Strands
Geoff Uglow, Nicola Boag, Sean Kerr, Ian Sandilands, Ilona Ikonen, Gareth Williams, Michael Visocchi, Matthew Brown
5 February - 12 February 2000
The thirdyear of collaboration between artists from Glasgow School of Art and composers from the Royal Scottish Academy of Music and Drama. All of the composers work in the electroacoustic medium using recorded sound as their starting point, and it is the nature of this work, interrogating the boundaries between music and sound-art which was an important catalyst for the project.
The artists come from different disciplines within art (video, sculpture, painting) and - and the exhibition, therefore, explores a variety of relationships between sound, music, visual work and time-based structures.
Geoff Uglow & Nicola Boag - 'Ondine's Triptych'. This work was concerned with the pace and fluidity of movement. The music and the paintings are conceived in many layers which create complex and shifting structures.
Sean Kerr & Ian Sandilands - 'Neo Paths- Fleeting is the Foot in This Fair Land'. "We took traditional Scottish music and landscape as the starting point for our collaboration. The piece 'Tonguer Dale Reel' activated a journey back and forth across a matrix of synthesised and constructed shapes. Thus progressive and spatial movements become a fleeting journey marked out by collisions and slippage of recognisable forms into low and high frequency bursts. The installation has used the idea of a grid (tartan laid flat) to map out and play with musical and spatial composition. Yet the silent awkward steps of muffles shoes present the idea of a lost horizon or at least an unobtainable landscape, referring to a landscape that is as much fictional as it is fragile."
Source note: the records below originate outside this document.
{"formula": "Zr3Te", "sg": "No. 82", "xc": "r²SCAN", "V/N [Å³/atom]": 23.0}
{"formula": "LiGe", "sg": "P42/n", "xc": "r²SCAN+rVV10", "V/N [Å³/atom]": 18.2, "expt.": "LiGe (I41/a): volume = 17.23 Å³/atom (293 K, diffraction)"}
{"formula": "V4Si4SbAs3", "sg": "No. 99", "xc": "revTPSS", "V/N [Å³/atom]": 14.6}
{"formula": "ScTiO3", "sg": "No. 148", "xc": "r²SCAN+U", "V/N [Å³/atom]": 11.2}
{"formula": "NaCu4Cd7", "sg": "No. 127", "xc": "GGA-PBEsol", "V/N [Å³/atom]": 18.1}
{"formula": "tin antimonide", "sg": "No. 63", "xc": "r²SCAN+rVV10", "V/N [Å³/atom]": 29.8, "expt.": "SnSb (Fm-3m): volume = 28.79 Å³/atom (diffraction)"}
{"formula": "Ni48Si16C", "sg": "No. 225", "case": "NSP calculation", "xc": "r²SCAN", "V/N [Å³/atom]": 10.4}
{"formula": "orthorhombic zinc tin nitride", "sg": "No. 33", "xc": "GGA-PBEsol", "V/N [Å³/atom]": 13.4}
{"formula": "LaBiW2O9", "sg": "No. 15", "xc": "r²SCAN", "V/N [Å³/atom]": 17.1}
{"formula": "Ir3CuGa6", "sg": "No. 156", "xc": "r²SCAN", "V/N [Å³/atom]": 15.6}
{"formula": "Zr12Co4As13", "sg": "No. 164", "xc": "r²SCAN", "V/N [Å³/atom]": 18.9}
{"formula": "Ti5Fe2Ru8Sn2Si3", "sg": "No. 12", "xc": "r²SCAN+rVV10", "V/N [Å³/atom]": 13.6}
{"formula": "Ba2HfZrO6", "sg": "Fm-3m", "xc": "r²SCAN", "V/N [Å³/atom]": 14.7}
{"formula": "Zr6TaIn3C6Bi2", "sg": "No. 6", "xc": "r²SCAN+rVV10", "V/N [Å³/atom]": 17.5}
{"formula": "PdGa", "sg": "No. 198", "xc": "r²SCAN", "V/N [Å³/atom]": 14.8, "expt.": "volume = 14.68 Å³/atom (295 K, diffraction)"}
{"formula": "KMgAs", "sg": "No. 129", "xc": "r²SCAN+rVV10", "V/N [Å³/atom]": 26.3}
{"formula": "hexagonal beryllium nitride", "xc": "r²SCAN", "V/N [Å³/atom]": 6.8, "expt.": "Be3N2 (Ia-3): volume = 6.75 Å³/atom (diffraction)"}
{"formula": "KMgH2(BH4)", "sg": "Cmcm", "xc": "r²SCAN", "V/N [Å³/atom]": 12.2}
{"formula": "YTcSi2", "sg": "No. 63", "xc": "r²SCAN", "V/N [Å³/atom]": 18.0}
{"formula": "Pb2Sn5O14", "sg": "No. 136", "xc": "r²SCAN", "V/N [Å³/atom]": 12.7}
{"formula": "Sr4Ti4Ge5O22", "sg": "No. 14", "xc": "HSE", "V/N [Å³/atom]": 12.6}
{"formula": "Hf3Os2Pd2", "sg": "No. 139", "xc": "r²SCAN", "V/N [Å³/atom]": 16.9}
{"formula": "Sr7Sn23Sb2O32", "sg": "No. 1", "xc": "HSE", "V/N [Å³/atom]": 19.0}
{"formula": "AgZn2AlTe4", "sg": "No. 121", "xc": "r²SCAN", "V/N [Å³/atom]": 29.6}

Ilona Ikonen & Gareth Williams - 'A Story in Fragments'. Reality becomes animated by your own state of mind both in sound and vision.
Michael Visocchi & Matthew Brown - 'Musical Block'. The starting point for this collaborative piece arose from a meeting between composer Matthew Brown and sculptor Michael Visocchi. The outcome of this meeting was the decision to base the project on an existing piece of music composed for a string quartet , first performed by R.S.A.M.D. students a year ago. One section of the music is comprised of an incessant step-like rhythm, which became the basis for the visual development. The graduation of the seven pairs of prisms, or 'boxes', correspond to the seven central notes in the music. The pitching of the 'boxes' with fishing line suggests the movement of processional dancers and links the visual and musical representation of strings. There is a strong emphasis on spatial interplay within the gallery space: the raised platform is integral to the presentation of the work.